Revisiting Link Prioritization for Efficient Traversal in Structured Decentralized Environments

Abstract

Decentralized environments distribute personal data across numerous small, independent data sources; a necessity driven by legal and socio-economic constraints that prevent the technologically more convenient central aggregation. Link Traversal-based Query Processing (LTQP) is a query technique that respects these constraints by iteratively discovering and accessing data sources while enabling fine-grained access control. Unfortunately, current LTQP implementations are slow due to limited prior knowledge of queried data and the high volume of HTTP requests required. Prioritizing data sources likely to lead to query-relevant data can improve query result arrival times. However, while link prioritization algorithms have been studied for Linked Open Data (LOD), their performance in structured decentralized environments remains untested. Evaluating this performance is essential to establish a baseline as a reference point for improving future implementations. We formally define the metric to measure prioritization performance, extend it to continuous efficiency, and account for real-world scenarios. Furthermore, we provide modular and open-source implementations of the prioritization algorithms from the literature. Finally, using the metric with existing metrics from the literature, we benchmark these link prioritization algorithms in a simulated Solid environment.
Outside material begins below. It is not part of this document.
We ran HSE06-D3(BJ)//r2SCAN+rVV10 on the reaction Ga* + F* + C2H6(g) → Ga(C2H5)* + HF(g) at a top Ga atom (originally bonded to 3 F and 2 O) on fluorine-passivated β-Ga2O3(010) with 11.6 fluorine atoms per nm² (1.37 nm² cell) (remark: not checked against measurements; the surface is metastable, as it has a lower form) and found that its reaction energy of the ligand's uptake is 0.68 eV. We ran r2SCAN+rVV10 on the reaction AlCl* + F* + SiCl4(g) → AlCl2* + SiFCl3(g) at a top Al atom (originally bonded to 5 F) on α-AlF3(01-12) at its fivefold site (1.92 nm² cell) (remark: not checked against measurements; a state may be metastable) and found that its reaction energy of the ligand's uptake is -0.02 eV. We ran ωB97M-V//r2SCAN+rVV10 on the reaction Zr* + F* + NH3(g) → Zr(NH2)* + HF(g) at a top Zr atom (originally bonded to 6 F) on (100) surface of β-ZrF4 (1.54 nm² cell) (remark: not checked against measurements) and found that its reaction energy of the ligand's uptake is 0.84 eV. We ran rev-vdW-DF2//r2SCAN+rVV10 on the reaction Al* + F* + Ga(NMe2)3(g) → Al(NMe2)* + GaF(NMe2)2(g) at a top Al atom (originally bonded to 2 O and 2 F) on amorphous Al2O3 with 7.2 F per nm² (1.11 nm² cell) (remark: not checked against measurements; one patch of a glass that a learned potential made; the surface is metastable, as it has a lower form) and found that its reaction energy of the ligand's uptake is 0.24 eV. When the reaction La(OCH3)* + F* + Si(CH3)3(OCH3)(g) → La(OCH3)2* + SiF(CH3)3(g) at a top La atom (originally bonded to 9 F) on (0001) surface of LaF3 (1.33 nm² cell) is calculated with rev-vdW-DF2//r2SCAN+rVV10 (remark: not checked against measurements), the reaction energy of the ligand's uptake is -0.03 eV. When the reaction In* + F* + H2(g) → InH* + HF(g) at a top In atom (originally bonded to 3 O and 3 F) on fluorinated bixbyite In2O3(111), with 3.4 F per nm² (1.78 nm² cell) is calculated with rev-vdW-DF2//r2SCAN+rVV10 (remark: not checked against measurements; a state may be metastable), the reaction energy of the ligand's uptake is 1.45 eV. We ran RPBE//r2SCAN+rVV10 on the reaction CuCl* + pyridine(g) → CuCl(py)* (py = pyridine) at the added Cu atom (originally bonded to 3 Cu) on Cu(111) (one adatom) (1.37 nm² cell) (remark: not checked against measurements) and found that its reaction energy of the ligand's uptake is -0.42 eV. We ran r2SCAN+rVV10 on the reaction Zn* + Hhfac(g) → Zn(hfac)* + H* (on O) at a top Zn atom (originally bonded to 3 O) on clean (10-10)-oriented slab of wurtzite ZnO (1.34 nm² cell) (remark: not checked against measurements) and found that its reaction energy of the ligand's uptake is -2.63 eV. When the reaction Hf* + F* + CH3OH(g) → Hf(OCH3)* + HF(g) at a top Hf atom (originally bonded to 5 F and 1 O) on amorphous HfO2 with 6.7 F per nm² (1.19 nm² cell) is calculated with r2SCAN+rVV10 (remark: not checked against measurements; one patch of a glass that a learned potential made; the surface is metastable, as it has a lower form), the reaction energy of the ligand's uptake is 0.04 eV. When the reaction Cu* + Hacnac(g) → Cu(acnac)* + H* (on O) (acnac = 4-iminopent-2-en-2-olate) at a top Cu atom (originally bonded to 1 O) on bare Cu2O(111) (1.24 nm² cell) is calculated with r2SCAN+rVV10 (remark: not checked against measurements; its electronic state is in doubt), the reaction energy of the ligand's uptake is -1.55 eV. When the reaction Ni* + PEt3(g) → Ni(PEt3)* at a top Ni atom (originally bonded to 5 Cl) on NiCl2(10-14) (1.44 nm² cell) is calculated with r2SCAN+rVV10 (remark: not checked against measurements), the reaction energy of the ligand's uptake is -1.84 eV. When the reaction La* + Cl* + HI(g) → LaI* + HCl(g) at a top La atom (originally bonded to 8 Cl) on LaCl3(10-10) (1.96 nm² cell) is calculated with r2SCAN+rVV10 (remark: not checked against measurements), the reaction energy of the ligand's uptake is -0.05 eV. When the reaction Hf(OCH3)* + F* + CH3OH(g) → Hf(OCH3)2* + HF(g) at a top Hf atom (originally bonded to already come out onto the surface, 6.3 Å from its site, and has 6 F) on m-HfO2(-111) fluorinated to 18.3 F per nm² (in a rebuilt form of the surface, 1.31 nm² cell) is calculated with ωB97M-V//r2SCAN+rVV10 (remark: not checked against measurements; includes a rearrangement of the surface; the surface has many rebuilt forms, and lower ones may exist; the surface is metastable, as it has a lower form), the reaction energy of the ligand's uptake is 0.14 eV. We ran HSE06-D3(BJ)//r2SCAN+rVV10 on the reaction Zr(C2H5)2* + F* + C2H6(g) → Zr(C2H5)3* + HF(g) at a top Zr atom (originally bonded to 6 F) on β-ZrF4(100) (1.54 nm² cell) (remark: not checked against measurements) and found that its reaction energy of the ligand's uptake is 3.51 eV. When the reaction Zn(acac)* + F* + Hacac(g) → Zn(acac)2* + HF(g) at the added Zn atom (originally bonded to 5 F) on ZnF2(110) with one added ZnF2 unit (1.65 nm² cell) is calculated with RPBE//r2SCAN+rVV10 (remark: not checked against measurements), the reaction energy of the ligand's uptake is 0.93 eV. When the reaction YCl3* + PMe3(g) → YCl3(PMe3)* at a top Y atom (originally bonded to 5 O) on clean bixbyite Y2O3(111) (1.94 nm² cell) is calculated with RPBE//r2SCAN+rVV10 (remark: not checked against measurements; a state may be metastable), the reaction energy of the ligand's uptake is -0.31 eV.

In this paper, we report the benchmark results, provide a thorough analysis, and lessons learned for future work. We find that existing prioritization algorithms fail to improve performance in structured decentralized environments, with no non-oracle method outperforming the look-up order produced by a FIFO queue. We conclude that prioritization algorithms have little benefit in a structured decentralized environment, and recommend that research shift to pruning irrelevant links or improving the query plan.